We talked last week about congressional Republicans working to derail Bush/Cheney-era efficiency standards on light bulbs, which the GOP now consider outrageous
Making the transition from light bulbs to ceiling fans
Making the transition from light bulbs to ceiling fans

We talked last week about congressional Republicans working to derail Bush/Cheney-era efficiency standards on light bulbs, which the GOP now consider outrageous. That the advanced light-bulb standards were successful in spurring innovation, lowering costs, and improving energy efficiency -- and were approved with bipartisan support -- is apparently irrelevant.

House Republicans are now moving on to ceiling fans.

The House fanned an old debate this week by adopting a provision that would block the Energy Department from setting energy efficiency standards for ceiling fans.Tennessee Republican Marsha Blackburn offered the policy rider to the Energy-Water appropriations bill (HR 2609), saying companies such as Memphis, Tenn.-based Hunter Fans cannot afford burdensome regulations that would drive up the price of products.

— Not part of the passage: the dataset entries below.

5.01, 41.83], [0.76, 2.14, 40.48], [-1.43, 7.88, 40.48], [-3.16, 3.92, 40.48], [2.48, 6.1, 40.48], [-3.18, 7.85, 40.48], [2.51, 7.86, 40.48], [4.08, 5.31, 40.48], [0.92, 10.4, 40.48], [-0.63, 6.28, 40.48], [-0.05, 3.74, 40.48], [-0.34, 10.71, 39.13], [-0.34, 5.01, 39.13], [-0.81, 8.8, 39.07], [0.14, 1.23, 39.07], [-2.25, 4.55, 39.07], [1.57, 5.46, 39.08], [2.43, 4.11, 37.66], [-3.11, 5.91, 37.66], [0.56, 7.94, 37.66], [-1.24, 2.07, 37.66], [4.17, 5.39, 37.66], [0.83, 10.31, 37.66], [-0.72, 6.18, 37.66], [0.04, 3.83, 37.66], [0.14, 1.23, 36.25], [-0.81, 8.8, 36.25], [1.57, 5.46, 36.25], [-2.25, 4.56, 36.25], [-0.34, 10.71, 36.19], [-0.34, 5.01, 36.2], [0.76, 2.14, 34.84], [-1.43, 7.88, 34.84], [-3.16, 3.92, 34.84], [2.48, 6.1, 34.85], [-3.18, 7.85, 34.84], [2.51, 7.86, 34.85], [4.08, 5.31, 34.84], [0.92, 10.4, 34.84], [-0.63, 6.28, 34.84], [-0.05, 3.74, 34.84], [-0.34, 10.71, 33.49], [-0.34, 5.01, 33.49], [-0.81, 8.8, 33.43], [0.14, 1.23, 33.43], [-2.25, 4.55, 33.44], [1.57, 5.46, 33.44], [2.41, 4.1, 32.01], [-3.09, 5.89, 31.99], [0.54, 7.94, 32.01], [-1.24, 2.07, 32.02], [4.17, 5.4, 32.02], [0.83, 10.32, 32.05], [-0.72, 6.18, 32.03], [0.05, 3.82, 32.01], [0.1, 1.23, 30.58], [-0.84, 8.82, 30.62], [1.57, 5.45, 30.57], [-2.2, 4.5, 30.6], [-0.34, 10.71, 30.6], [-0.33, 5.0, 30.57], [0.71, 2.12, 29.13], [-1.48, 7.95, 29.2], [-3.07, 3.86, 29.18], [2.47, 6.04, 29.11], [-3.22, 7.89, 29.19], [2.61, 7.8, 29.15], [4.11, 5.28, 29.15], [1.02, 10.33, 29.33], [-0.7, 6.34, 29.28], [-0.06, 3.76, 29.12], [-0.14, 10.69, 28.01], [-0.29, 5.19, 27.95], [-0.84, 8.84, 27.77], [0.17, 1.12, 27.77], [-2.23, 4.48, 27.7], [1.51, 5.52, 27.72], [-3.18, 5.98, 26.4], [0.49, 7.92, 26.29], [0.82, 10.32, 26.52], [-0.78, 6.17, 26.46]], "largest_force_eV_per_A": 0.021}, "notes_on_the_results": {"warnings": ["BaCu₂O₂'s bare levels, and so the dipole, are those of its partly filled plane, and may be far from a real surface's. So may the line-up, where the crystals hardly bond.", "Bi₂Al₄O₉'s bare levels, and so the dipole, are those of its partly filled plane, and may be far from a real surface's. So may the line-up, where the crystals hardly bond.", "The joined cell has rearranged, moving an atom of Ba in BaCu₂O₂ by 2.0 Å, and another search could end elsewhere.", "The crystals have begun to react or mix, and the values include that. These atoms have lost at least half of their shortest bonds to their own crystal, and are bonded to the other: 1 Ba of BaCu₂O₂ (from O to O).", "Alone, the slab of BaCu₂O₂ has rearranged, moving an atom of Cu by 1.2 Å, much as in the joined cell. Its bare levels are that slab's, and the work is measured against it."]}, "run_times": ["structure search with the learned potential PET-MAD and D3 (200 atoms): 634 s on 16 vCPUs (AMD EPYC).", "r²SCAN+rVV10 potentials and edges of a bulk crystal in our DFT code, 2 runs (10 to 30 atoms): 6 to 7 s each on 16 vCPUs (AMD EPYC).", "HSE06 band edges of a bulk crystal in our DFT code (10 atoms): 7 s on 16 vCPUs (AMD EPYC).", "HSE06 band edges of a bulk crystal in our DFT code (30 atoms): 16 s on 60 vCPUs (AMD EPYC).", "r²SCAN+rVV10 relaxation of a slab in our DFT code, 3 runs (80 to 200 atoms): 69 to 599 s each on 16 vCPUs (Intel Xeon).", "r²SCAN+rVV10 single point of a slab in our DFT code, 3 runs (80 to 200 atoms): 108 to 596 s each on 16 vCPUs (Intel Xeon)."]}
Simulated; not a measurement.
{"material": "amorphous Si₇₉Li₂₁ oxide", "family": "silicate glasses and oxynitrides", "design": {"base": "Si", "second": "Li", "second_percent": 21, "third": null, "third_percent": 0, "fourth": null, "fourth_percent": 0, "nitrogen": 0}, "nominal_atomic_percent": {"Li": 7.82, "O": 62.76, "Si": 29.42}, "method": "One cell of this glass, which learned potentials quenched from the melt and DFT then relaxed. One cell's values scatter about the glass's. Springs kept the hot anions from pairing. So fast a quench leaves more disorder than a real glass has, and the composition may really crystallise or unmix. VASP then calculated the cells in r²SCAN+rVV10 at one k-point, without spin. A cell counts as relaxed if no force is over 0.15 eV/Å. A learned potential proposes how the ions follow a strain or a field, and directions in which it slides are pinned. That can leave one cell's modulus a fifth too high. The moduli are Voigt's averages, an upper bound. Neighbours are counted within 1.32 times the cation's usual distance to its three nearest anions, and their means are over the cations. The mean bond length averages each kind of bond's median. The formation energy is from the elements' crystals and molecules, whose runs had their own cutoff and k-meshes, with no correction. The electrons' responses are plain r²SCAN's. The spectrum is of independent electrons on a finer mesh, with the empty bands raised by HSE06's shift. Tauc's line is fitted where α is 30,000 to 200,000 per cm, and no gap is given where it ends well below the cells' lowest transitions. The index is at 633 nm, from ε∞ in a finite field, with that spectrum's dispersion.", "check_against_measurements": {"summary": "Against measurements on dense films and bulk glasses of oxides and oxynitrides, this method's mean error, and its root-mean-square error in a change, were: density 1% low and 5% (45 cases); Young's modulus 18% low and 21% (29 cases); index 1% high and 3% (34 cases); dielectric constant κ 3% low and 37% (76 cases); Tauc gap 13% low and 23% (31 cases, and 1 with no value). Over amorphous materials of all sorts, they were 1% high and 2% for 50 bond lengths, and 1% high and 13% for 53 coordination numbers. No formation energy or thermal conductivity was compared.", "properties": {"density": {"bar": "met", "least_change_taken_as_resolved": "12%"}, "Young's modulus": {"bar": "missed, with an error in a change of 21% (23% among films), against a bar of 11% and 64% for predicting no change", "least_change_taken_as_resolved": "26%"}, "refractive index": {"bar": "missed, with an error in a change of 4.1% among films, against a bar of 3.5% and 19% for predicting no change", "least_change_taken_as_resolved": "7%"}, "dielectric constant κ": {"bar": "missed, with an error in a change of 37% (45% among films), against a bar of 15% and 90% for predicting no change", "least_change_taken_as_resolved": "45%"}, "Tauc gap": {"bar": "missed, with an error in a change of 23%, against a bar of 9% and 39% for predicting no change", "least_change_taken_as_resolved": "26%"}, "mean bond length": {"bar": "missed, with an error in a change of 2.7% among films, against a bar of 2% and 22% for predicting no change", "least_change_taken_as_resolved": "4%"}, "mean coordination number": {"bar": "missed, with an error in a change of 13% (15% among films), against a bar of 10% and 69% for predicting no change", "least_change_taken_as_resolved": "17%"}}}, "atoms_in_the_cell": {"Li": 8, "O": 64, "Si": 30}, "density_g_per_cm3": 2.189, "youngs_modulus_gpa": 54.161, "mean_coordination": 3.868, "mean_bond_length_angstrom": 1.682, "formation_energy_ev_per_atom": -2.903, "static_dielectric_constant": 4.35, "refractive_index": 1.47, "tauc_gap_ev": 7.425, "bulk_modulus_gpa": 28.237, "shear_modulus_gpa": 22.943, "electronic_dielectric_constant": 2.137, "hse06_gap_between_levels_at_gamma_ev": 6.232, "failures": [], "structure_from_the_learned_potential": {"cubic_cell_side_angstrom": 11.311, "positions_angstrom": {"Li": [[7.212, 7.116, 2.027], [7.025, 8.011, 4.802], [0.435, 4.869, 1.655], [11.29, 1.066, 10.397], [11.196, 2.063, 2.495], [9.583, 7.161, 3.516], [10.03, 3.125, 0.094], [9.001, 8.471, 0.096]], "O": [[10.137, 4.8, 0.83], [0.344, 3.803, 3.115], [1.059, 8.419, 5.447], [5.969, 0.486, 5.912], [6.142, 3.406, 1.963], [3.069, 8.799, 7.165], [9.11, 7.258, 1.603], [1.508, 4.54, 5.403], [0.466, 4.378, 7.81], [9.148, 10.555, 1.991], [1.09, 10.186, 10.174], [4.322, 11.004, 7.788], [3.184, 11.282, 0.175], [2.24, 8.918, 0.743], [1.962, 2.505, 8.81], [6.274, 1.242, 3.496], [7.539, 5.445, 0.921], [3.531, 9.389, 9.716], [3.99, 2.102, 6.914], [4.858, 9.771, 1.601], [10.366, 9.368, 3.991], [3.097, 4.439, 7.508], [3.341, 0.226, 5.387], [7.59, 9.271, 9.932], [3.996, 9.437, 4.027], [0.534, 8.912, 7.912], [5.0, 5.338, 0.51], [8.982, 2.285, 7.822], [1.607, 6.368, 0.962], [8.2, 10.964, 8.131], [0.999, 7.996, 2.89], [5.537, 8.73, 8.182], [10.241, 0.193, 9.123], [10.193, 0.74, 3.858], [10.162, 0.518, 6.43], [5.357, 5.334, 9.235], [1.51, 10.434, 3.836], [8.455, 6.982, 5.097], [5.425, 1.018, 1.054], [1.698, 6.598, 7.166], [3.264, 6.638, 10.264], [7.456, 7.056, 8.513], [4.432, 2.917, 9.325], [3.484, 0.401, 2.747], [7.992, 1.612, 1.552], [9.713, 6.486, 7.495], [6.573, 3.507, 10.691], [9.198, 6.624, 10.397], [5.754, 7.542, 10.53], [6.111, 7.991, 3.19], [10.001, 9.171, 9.864], [10.483, 1.334, 0.898], [3.618, 7.495, 2.362], [1.375, 4.814, 10.187], [6.619, 3.348, 7.974], [8.216, 1.81, 5.195], [8.524, 11.259, 10.933], [0.769, 7.503, 10.061], [10.705, 2.885, 5.345], [10.959, 2.82, 9.927], [8.416, 4.528, 6.362], [10.474, 5.483, 4.984], [8.605, 4.634, 8.96], [7.985, 10.668, 4.401]], "Si": [[1.593, 8.173, 6.939], [9.418, 0.736, 7.859], [2.134, 7.686, 1.772], [0.244, 8.949, 9.494], [3.354, 2.956, 8.125], [9.228, 5.921, 5.987], [9.113, 5.961, 0.633], [6.325, 4.407, 0.712], [0.113, 4.18, 4.626], [0.666, 9.076, 4.057], [6.604, 8.192, 9.282], [4.106, 9.467, 8.208], [4.45, 0.631, 6.489], [1.719, 6.309, 10.618], [8.841, 10.398, 9.579], [4.805, 6.229, 10.465], [2.543, 9.947, 10.851], [0.775, 3.601, 9.218], [9.104, 0.558, 0.978], [9.413, 10.624, 3.575], [7.093, 0.714, 4.779], [4.263, 11.271, 1.39], [9.839, 1.569, 5.242], [4.734, 8.632, 2.795], [6.466, 1.818, 1.999], [8.191, 3.675, 7.715], [3.092, 10.781, 4.011], [8.814, 6.238, 8.85], [5.791, 3.769, 9.287], [1.685, 5.007, 6.934]]}}, "structure_relaxed_by_dft": {"cubic_cell_side_angstrom": 11.339, "positions_angstrom": {"Li": [[7.224, 7.114, 2.034], [6.947, 7.912, 4.858], [0.442, 4.894, 1.664], [11.33, 1.065, 10.43], [11.228, 2.064, 2.509], [9.576, 7.203, 3.544], [10.051, 3.132, 0.104], [9.015, 8.514, 0.1]], "O": [[10.167, 4.824, 0.818], [0.309, 3.826, 3.135], [1.06, 8.439, 5.455], [5.983, 0.503, 5.921], [6.181, 3.413, 1.953], [3.086, 8.805, 7.17], [9.125, 7.277, 1.607], [1.503, 4.549, 5.424], [0.462, 4.399, 7.833], [9.175, 10.592, 2.014], [1.082, 10.201, 10.208], [4.338, 11.017, 7.794], [3.204, 11.302, 0.161], [2.247, 8.945, 0.741], [1.957, 2.523, 8.831], [6.318, 1.248, 3.495], [7.559, 5.461, 0.888], [3.518, 9.404, 9.721], [3.992, 2.096, 6.944], [4.877, 9.789, 1.594], [10.398, 9.404, 4.005], [3.096, 4.449, 7.526], [3.362, 0.222, 5.391], [7.613, 9.283, 9.941], [4.008, 9.459, 4.022], [0.558, 8.93, 7.931], [5.016, 5.345, 0.503], [8.99, 2.291, 7.863], [1.615, 6.392, 0.962], [8.221, 10.995, 8.153], [1.009, 8.027, 2.892], [5.54, 8.732, 8.208], [10.27, 0.19, 9.147], [10.22, 0.757, 3.882], [10.192, 0.539, 6.461], [5.362, 5.349, 9.253], [1.521, 10.463, 3.846], [8.469, 6.999, 5.14], [5.448, 1.018, 1.055], [1.698, 6.613, 7.176], [3.271, 6.649, 10.291], [7.472, 7.062, 8.543], [4.434, 2.936, 9.341], [3.502, 0.389, 2.739], [8.019, 1.614, 1.527], [9.746, 6.507, 7.53], [6.586, 3.518, 10.701], [9.226, 6.654, 10.422], [5.767, 7.556, 10.553], [6.128, 8.006, 3.191], [10.024, 9.174, 9.852], [10.518, 1.326, 0.894], [3.632, 7.514, 2.354], [1.371, 4.832, 10.209], [6.637, 3.374, 7.989], [8.24, 1.828, 5.222], [8.565, 11.245, 10.97], [0.77, 7.517, 10.084], [10.725, 2.907, 5.385], [10.969, 2.831, 9.939], [8.455, 4.541, 6.398], [10.5, 5.506, 5.023], [8.629, 4.653, 8.993], [8.017, 10.716, 4.428]], "Si": [[1.605, 8.191, 6.942], [9.439, 0.742, 7.889], [2.146, 7.714, 1.773], [0.25, 8.963, 9.509], [3.353, 2.962, 8.142], [9.256, 5.941, 6.023], [9.134, 5.983, 0.625], [6.346, 4.415, 0.701], [0.102, 4.198, 4.654], [0.673, 9.106, 4.064], [6.617, 8.205, 9.304], [4.112, 9.484, 8.22], [4.462, 0.631, 6.501], [1.722, 6.325, 10.643], [8.869, 10.412, 9.594], [4.815, 6.243, 10.489], [2.547, 9.969, 10.872], [0.768, 3.616, 9.24], [9.133, 0.549, 0.98], [9.44, 10.664, 3.6], [7.114, 0.73, 4.796], [4.285, 11.293, 1.38], [9.864, 1.587, 5.268], [4.748, 8.651, 2.791], [6.494, 1.821, 1.995], [8.215, 3.687, 7.751], [3.109, 10.809, 4.012], [8.841, 6.258, 8.88], [5.797, 3.781, 9.302], [1.685, 5.023, 6.954]]}}, "run_times": ["melt and quench on the learned potential PET-MAD-S 1.6 (with VASP's single points, to correct its pressure), 5 runs (102 atoms): 7,158 to 9,037 s each on 4 vCPUs (AMD EPYC).", "r²SCAN+rVV10 relaxation in VASP, 6 runs (102 atoms): 247 to 1,111 s each on 16 vCPUs (AMD EPYC, Intel Xeon).", "r²SCAN response to a field in VASP, 4 runs (102 atoms): 652 to 1,185 s each on 16 vCPUs (AMD EPYC, Intel Xeon).", "r²SCAN response to a field in VASP (again, by damped steps, as the Born charges had missed their sum rule), 2 runs (102 atoms): 798 to 2,070 s each on 16 vCPUs (AMD EPYC, Intel Xeon).", "r²SCAN+rVV10 force constants in VASP, 4 runs (102 atoms): 400 to 1,335 s each on 16 vCPUs (AMD EPYC, Intel Xeon).", "r²SCAN+rVV10 elastic constants in VASP, 6 runs (102 atoms): 613 to 1,259 s each on 16 vCPUs (AMD EPYC, Intel Xeon).", "HSE06 levels in VASP, 4 runs (102 atoms): 113 to 152 s each on 16 vCPUs (AMD EPYC, Intel Xeon).", "r²SCAN optical spectrum in VASP, 4 runs (102 atoms): 335 to 878 s each on 16 vCPUs (AMD EPYC, Intel Xeon).", "melt and quench on the learned potential PET-MAD-S 1.6 (102 atoms): 4,475 s on 4 vCPUs (Intel Xeon)."]}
0.25, 0.1676], ["Si", 0.25, 0.0, 0.1676], ["Si", 0.0, 0.75, 0.1676], ["Si", 0.25, 0.5, 0.1676], ["Si", 0.5, 0.25, 0.1676], ["Si", 0.75, 0.0, 0.1676], ["Si", 0.5, 0.75, 0.1676], ["Si", 0.75, 0.5, 0.1676], ["Si", 0.125, 0.125, 0.1257], ["Si", 0.375, 0.375, 0.1257], ["Si", 0.125, 0.625, 0.1257], ["Si", 0.375, 0.875, 0.1257], ["Si", 0.625, 0.125, 0.1257], ["Si", 0.875, 0.375, 0.1257], ["Si", 0.625, 0.625, 0.1257], ["Si", 0.875, 0.875, 0.1257], ["Si", 0.001, 0.9991, 0.082], ["Si", 0.2513, 0.2475, 0.0817], ["Si", 0.0022, 0.4971, 0.0836], ["Si", 0.2521, 0.7487, 0.0846], ["Si", 0.497, 0.0076, 0.0847], ["Si", 0.7466, 0.2535, 0.0836], ["Si", 0.5035, 0.4974, 0.0823], ["Si", 0.7535, 0.7497, 0.083], ["Si", 0.1261, 0.3722, 0.0397], ["Si", 0.3772, 0.1249, 0.0382], ["Si", 0.1317, 0.8715, 0.0413], ["Si", 0.3808, 0.6275, 0.0423], ["Si", 0.6269, 0.3754, 0.0376], ["Si", 0.8717, 0.1297, 0.0422], ["Si", 0.6305, 0.8891, 0.0457], ["Si", 0.8827, 0.6247, 0.0412], ["Si", 0.9776, 0.2665, 0.9985], ["Si", 0.2788, 0.968, 0.9984], ["Si", 0.0303, 0.726, 0.999], ["Si", 0.2363, 0.5206, 0.0017], ["Si", 0.5178, 0.2324, 0.9943], ["Si", 0.7281, 0.0274, 0.9991], ["Si", 0.4954, 0.7788, 0.0061], ["Si", 0.7809, 0.4816, 0.9986], ["Al", 0.385, 0.543, 0.5862], ["Al", 0.9113, 0.7417, 0.6011], ["O", 0.2416, 0.8051, 0.6202], ["Al", 0.5513, 0.6312, 0.8043], ["O", 0.8659, 0.4985, 0.6851], ["O", 0.7574, 0.4738, 0.5197], ["O", 0.0142, 0.1179, 0.5797], ["O", 0.2788, 0.8655, 0.7464], ["Al", 0.2339, 0.1079, 0.6593], ["Al", 0.7274, 0.3169, 0.5208], ["Si", 0.2315, 0.2003, 0.7474], ["O", 0.6031, 0.7409, 0.9735], ["O", 0.4925, 0.1728, 0.6008], ["O", 0.2073, 0.0693, 0.8724], ["O", 0.0559, 0.7331, 0.7931], ["O", 0.1897, 0.0314, 0.5014], ["O", 0.3985, 0.1025, 0.531], ["O", 0.4004, 0.401, 0.4327], ["Al", 0.8761, 0.0021, 0.7915], ["Si", 0.7691, 0.5593, 0.5585], ["Si", 0.753, 0.4668, 0.8114], ["O", 0.3613, 0.9981, 0.6638], ["Si", 0.4204, 0.2718, 0.6288], ["Si", 0.0507, 0.8269, 0.8315], ["O", 0.7118, 0.3275, 0.6559], ["O", 0.7335, 0.2226, 0.4727], ["Si", 0.5239, 0.1617, 0.5509], ["Al", 0.3125, 0.5143, 0.8502], ["O", 0.1482, 0.6872, 0.5393], ["Si", 0.3329, 0.3473, 0.931], ["Al", 0.6934, 0.926, 0.6468], ["Al", 0.0006, 0.6428, 0.6924], ["O", 0.1583, 0.4333, 0.6789], ["Si", 0.8591, 0.8584, 0.4717], ["Al", 0.4937, 0.7359, 0.8726], ["O", 0.177, 0.5095, 0.8244], ["O", 0.5721, 0.2933, 0.5349], ["O", 0.8457, 0.2676, 0.5528], ["Al", 0.9496, 0.0509, 0.6209], ["O", 0.1493, 0.1571, 0.7056], ["O", 0.7905, 0.4547, 0.7619], ["Si", 0.8465, 0.2158, 0.8501], ["Al", 0.166, 0.6606, 0.6318], ["O", 0.7373, 0.5469, 0.9556], ["O", 0.4134, 0.6338, 0.8356], ["Al", 0.4847, 0.5934, 0.6711], ["Al", 0.2987, 0.9336, 0.8613], ["O", 0.2633, 0.2464, 0.6285], ["O", 0.7659, 0.7502, 0.9097], ["O", 0.2397, 0.9996, 0.579], ["O", 0.7967, 0.3479, 0.8357], ["O", 0.8785, 0.3752, 0.4364], ["O", 0.5538, 0.8584, 0.6293], ["O", 0.4592, 0.2872, 0.9519], ["Al", 0.0129, 0.659, 0.5111], ["O", 0.4274, 0.7498, 0.691], ["O", 0.8016, 0.9852, 0.9565], ["O", 0.0229, 0.9713, 0.8135], ["Al", 0.1135, 0.5879, 0.7845], ["O", 0.2332, 0.5324, 0.6091], ["O", 0.3648, 0.978, 0.8124], ["O", 0.9766, 0.7739, 0.9564], ["O", 0.7089, 0.8609, 0.7014], ["O", 0.374, 0.6102, 0.5386], ["O", 0.3011, 0.4629, 0.9618], ["Si", 0.8412, 0.872, 0.7284], ["Al", 0.7801, 0.719, 0.8539], ["O", 0.5477, 0.6868, 0.7546], ["Si", 0.1322, 0.1577, 0.4828], ["O", 0.6424, 0.5766, 0.6583], ["O", 0.0033, 0.1841, 0.956], ["O", 0.0649, 0.2466, 0.5155], ["O", 0.5957, 0.5972, 0.4333], ["O", 0.823, 0.5855, 0.8298], ["Al", 0.1027, 0.1109, 0.8338], ["O", 0.6311, 0.0665, 0.5412], ["O", 0.9052, 0.0188, 0.7336], ["O", 0.7503, 0.7554, 0.4649], ["O", 0.2252, 0.2493, 0.9307], ["O", 0.9767, 0.8006, 0.4926], ["O", 0.9521, 0.2989, 0.7323], ["Si", 0.9026, 0.4363, 0.7319], ["O", 0.3891, 0.8692, 0.9875], ["O", 0.8949, 0.6507, 0.5547], ["O", 0.159, 0.1623, 0.7866], ["O", 0.5577, 0.629, 0.9059], ["O", 0.7993, 0.4972, 0.6045], ["O", 0.7872, 0.0325, 0.6208], ["Al", 0.1443, 0.1106, 0.9242], ["O", 0.6472, 0.6397, 0.5664], ["O", 0.1337, 0.6216, 0.9876], ["O", 0.4515, 0.6573, 0.6209], ["O", 0.6253, 0.7449, 0.8368], ["Al", 0.5658, 0.8138, 0.7261], ["O", 0.0056, 0.8768, 0.5969], ["O", 0.7952, 0.1832, 0.8952], ["O", 0.355, 0.4118, 0.8866], ["O", 0.9958, 0.2124, 0.8517], ["Si", 0.6654, 0.664, 0.9367], ["O", 0.3527, 0.1091, 0.7413], ["Si", 0.1472, 0.9192, 0.6055], ["O", 0.166, 0.6912, 0.6859], ["O", 0.0413, 0.106, 0.4474], ["O", 0.2142, 0.0068, 0.9567], ["Al", 0.7471, 0.1711, 0.6517], ["O", 0.8013, 0.117, 0.8149], ["O", 0.0106, 0.5423, 0.7404], ["Al", 0.909, 0.8555, 0.9179], ["Al", 0.6209, 0.7098, 0.6125], ["Al", 0.3971, 0.8424, 0.6429], ["Al", 0.1654, 0.387, 0.6253], ["O", 0.8057, 0.8628, 0.7763], ["Al", 0.6835, 0.0644, 0.4907], ["Si", 0.262, 0.4595, 0.7144], ["O", 0.7687, 0.7856, 0.6225], ["O", 0.9311, 0.7796, 0.7064], ["Si", 0.2983, 0.9943, 0.5321], ["O", 0.5023, 0.9583, 0.7377], ["O", 0.9127, 0.1602, 0.6628], ["Si", 0.7527, 0.4684, 0.6504], ["O", 0.8109, 0.9759, 0.4952], ["O", 0.607, 0.4852, 0.8098], ["O", 0.242, 0.2392, 0.4631], ["O", 0.8802, 0.3751, 0.9848], ["O", 0.2646, 0.7026, 0.4681], ["O", 0.0045, 0.653, 0.6351], ["Al", 0.2816, 0.7258, 0.7223], ["O", 0.4393, 0.4082, 0.611], ["O", 0.1765, 0.8283, 0.8556], ["Si", 0.3688, 0.9695, 0.7647], ["O", 0.6328, 0.0721, 0.6743], ["O", 0.2705, 0.3416, 0.7445], ["O", 0.9245, 0.8042, 0.8603], ["O", 0.1108, 0.0094, 0.6447], ["O", 0.5702, 0.0338, 0.4551], ["O", 0.3867, 0.8816, 0.4335], ["O", 0.0501, 0.3529, 0.5913], ["O", 0.9892, 0.9981, 0.9084], ["O", 0.8966, 0.902, 0.4252], ["Si", 0.9908, 0.2509, 0.5595], ["Al", 0.8837, 0.1027, 0.929], ["Si", 0.2824, 0.7106, 0.5183], ["O", 0.6238, 0.1281, 0.9837], ["Al", 0.4803, 0.0836, 0.695], ["O", 0.4165, 0.8632, 0.8866], ["O", 0.0126, 0.5478, 0.4723], ["O", 0.3918, 0.4918, 0.694], ["Al", 0.9789, 0.1563, 0.7114], ["O", 0.4405, 0.2315, 0.6764], ["O", 0.2465, 0.5813, 0.7473], ["O", 0.3363, 0.8508, 0.5275]]}, "structure_after_r2scan": {"lattice_angstrom": [[10.88, 0.0, 0.0], [0.0, 10.88, 0.0], [0.0, 0.0, 32.457]], "sites_fractional": [["Si", 0.9944, 0.0069, 0.4109], ["Si", 0.2944, 0.296, 0.4198], ["Si", 0.976, 0.486, 0.4269], ["Si", 0.2859, 0.7731, 0.4207], ["Si", 0.4889, 0.9798, 0.4168], ["Si", 0.777, 0.2698, 0.4232], ["Si", 0.4978, 0.4986, 0.41], ["Si", 0.6993, 0.7004, 0.4204], ["Si",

Those rascally Obama administration bureaucrats and their burdensome regulations, they have a lot of nerve, don't they? What were they thinking creating these anti-business measures?

Oh wait, they didn't. The efficiency standards for ceiling fans were requested by the industry itself so they wouldn't have to deal with a patchwork of state-by-state regulations, and the standards were approved in 2005. For those keeping score at home, in 2005, there was a Republican White House, a Republican-run Senate, and a Republican-run House.

And yet, there was Marsha Blackburn, apparently making oblique references to World War II.

"First, they came for our health care," she said on the House floor. "Then they took away our light bulbs, and raided our nation's most iconic guitar company -- now they are coming after our ceiling fans. Nothing is safe from the Obama administration's excessive regulatory tentacles."

Hunter at Daily Kos added, "Blackburn was in the House in 2005 when they passed these regulations, so she might remember them existing previous to Obama's tentacle-filled reign."